The kernel signs on with:

Toka-DOS 3.0 (C) 1997 General Simulation Works - tongue firmly in cheek.
See C:\LICENSE.TXT for more.

C:\LICENSE.TXT explains what Toka-DOS is actually built from: the FreeDOS kernel and FreeCOM shell, plus MOVE, SORT, MEM, and other tools from the FreeDOS project, all free software under the GNU GPL. General Simulation Works's own additions (GSWMODE, TOKAMOUS, TOKAEMM.SYS) are layered on top of that stock FreeDOS base; the shell and kernel underneath are otherwise unmodified.

What's on the disk

The C: drive root stays sparse: only the files DOS needs there, plus a DOS directory that holds the command interpreter and every tool.

C:\
    CONFIG.SYS      AUTOEXEC.BAT    LICENSE.TXT     DOS\

KERNEL.SYS lives in the root too, because the boot sector loads it by name, but it is hidden, so a plain DIR of C:\ shows only CONFIG.SYS, AUTOEXEC.BAT, LICENSE.TXT, and the DOS folder. Everything you actually run lives in C:\DOS:

C:\DOS\
    COMMAND.COM     GSWMODE.COM     MEM.EXE         FIND.EXE
    TOKAMOUS.COM    MOVE.EXE        ATTRIB.EXE      LABEL.EXE
    TOKAEMM.SYS     SORT.EXE        CHOICE.EXE      DELTREE.COM
                    MORE.EXE        XCOPY.EXE       HELLO.TXT

AUTOEXEC.BAT puts C:\DOS on the PATH, so every tool runs from any directory by name. See the DOS command reference for what each one does.

The system ROM

Toka-DOS does not really live on the hard disk. It ships inside the Izarra 3000's system ROM and is mounted onto C: at power-on, so the operating system comes up the same on every boot no matter what the last program did to the disk. General Simulation Works built the ROM to be reflashed for updates, but none ever shipped, so Toka-DOS ended up immutable: the hidden KERNEL.SYS, the shell, and everything under C:\DOS are mounted read-only and cannot be deleted or overwritten from DOS. Most DOS machines of the era ran the whole system off a writable disk; the Izarra 3000 kept it in ROM instead.

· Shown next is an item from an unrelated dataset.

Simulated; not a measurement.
{"material": "ZrO2 with Y on 6.25% of the cation sites and compensating vacancies on 1.56% of the O sites, as a (001) film at -1% biaxial strain", "series": ["Fluorite oxides with 2 Y on cation sites and 1 anion vacancy, in a cell of 32 formula units, as a (001) film at -1% strain: the host changes", "ZrO2 with 2 X on cation sites and 1 anion vacancy, in a cell of 32 formula units, as a (001) film at -1% strain: the element X changes", "ZrO2 with 2 Y on cation sites and 1 anion vacancy, in a cell of 32 formula units, as a (001) film: the strain changes"], "method": "Plane-wave PAW DFT in our DFT code, with static nuclei, in a neutral periodic cell of 32 formula units, Zr30Y2O63. Structures were searched with the learned potential PET-MAD, which also proposed the steps, and relaxed on r²SCAN+rVV10's forces at the k-point (¼, ¼, ¼). Values in r²SCAN, PBEsol and LDA are each relaxed again in that functional, on its own lattice, and HSE06's are single points on the r²SCAN+rVV10 structures. Energies, gaps and charges are taken on four k-points that include Γ, after a search for lower electronic states, which also tries spin in the main method, and in the others if the gap is narrow. A gap is between the last filled and the first empty level there, a defect's included. The smooth cutoff is centred at 570 eV, or 510 eV in HSE06. The film is a bulk cell with no surfaces, whose plane is held at this strain from the same composition's stress-free polar phase (positive is tensile). It can stretch and shear out of that plane. The polar phase's long axis is a, its polar and spacer layers alternate along b, and its polar axis is c. Space groups are those of the pure oxides. The starting state was tested for a plateau by relaxing its atoms further, towards 0.001 eV/Å, and then its cell if they moved,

CONFIG.SYS and AUTOEXEC.BAT are the two exceptions. The machine writes editable copies of them to C: the first time it boots and then leaves them alone, so your startup configuration is yours to change while the system files underneath it never drift. Repair Toka-DOS resets just those two files to the ROM defaults if you want the stock startup back.

Drive letters

Drive What it is
A: The floppy drive. Mount a .img/.ima/.flp image from the IzarraVM GUI.
C: The hard disk. In IzarraVM, a real host folder presented as a FAT disk.
D: The ATAPI CD-ROM. Mount an ISO, a CUE/BIN pair, or a host folder as a data disc from the GUI.

CONFIG.SYS sets LASTDRIVE=D, matching exactly these three drives with nothing spare. See the IzarraVM GUI guide for how to point C: at a folder and mount removable media.

The shell

Toka-DOS's shell is FreeCOM, FreeDOS's COMMAND.COM. Booting drops you at:

C:\>

set by PROMPT $P$G in AUTOEXEC.BAT. Everything you'd expect from a FreeCOM shell works normally:

  • DIR, COPY, DEL, REN, and the rest of the built-in command set.
  • Batch files: .BAT scripts with the usual %1-style parameters, IF/GOTO/FOR, and CALL. CONFIG.SYS boots straight into one via SHELL=C:\DOS\COMMAND.COM C:\DOS /E:2048 /P=C:\AUTOEXEC.BAT.
  • Redirection and pipes: >, >>, <, and | all work, which is what makes MORE and FIND useful as filters (see the command reference).
  • Command history and editing: the usual FreeCOM line-editing keys recall and edit previous commands at the prompt.

AUTOEXEC.BAT

The stock startup script is short:

@ECHO OFF
PROMPT $P$G
PATH C:\DOS
SET BLASTER=A220 I5 D1 H5 T6
LH TOKAMOUS

SET BLASTER advertises the ReSonique 2's Sound Blaster-compatible digital audio to any program that looks for the environment variable (base 0x220, IRQ 5, 8-bit DMA 1, 16-bit DMA 5). See the ReSonique 2 manual for what those numbers mean. LH TOKAMOUS loads the mouse driver high, into an upper memory block if TOKAEMM has one free, falling back to a normal load otherwise.

Repair Toka-DOS

If the installed copy is damaged (files deleted, COMMAND.COM overwritten, whatever went wrong), the IZBIOS setup panel has a Repair Toka-DOS row that reinstalls this same disk layout from the image built into ROM. It only touches the Toka-DOS system files; anything else you've put on C: is left alone. This is a repair action, not a full restore: your CONFIG.SYS and AUTOEXEC.BAT are backed up to .OLD copies first, then replaced with the stock defaults, rather than silently overwritten.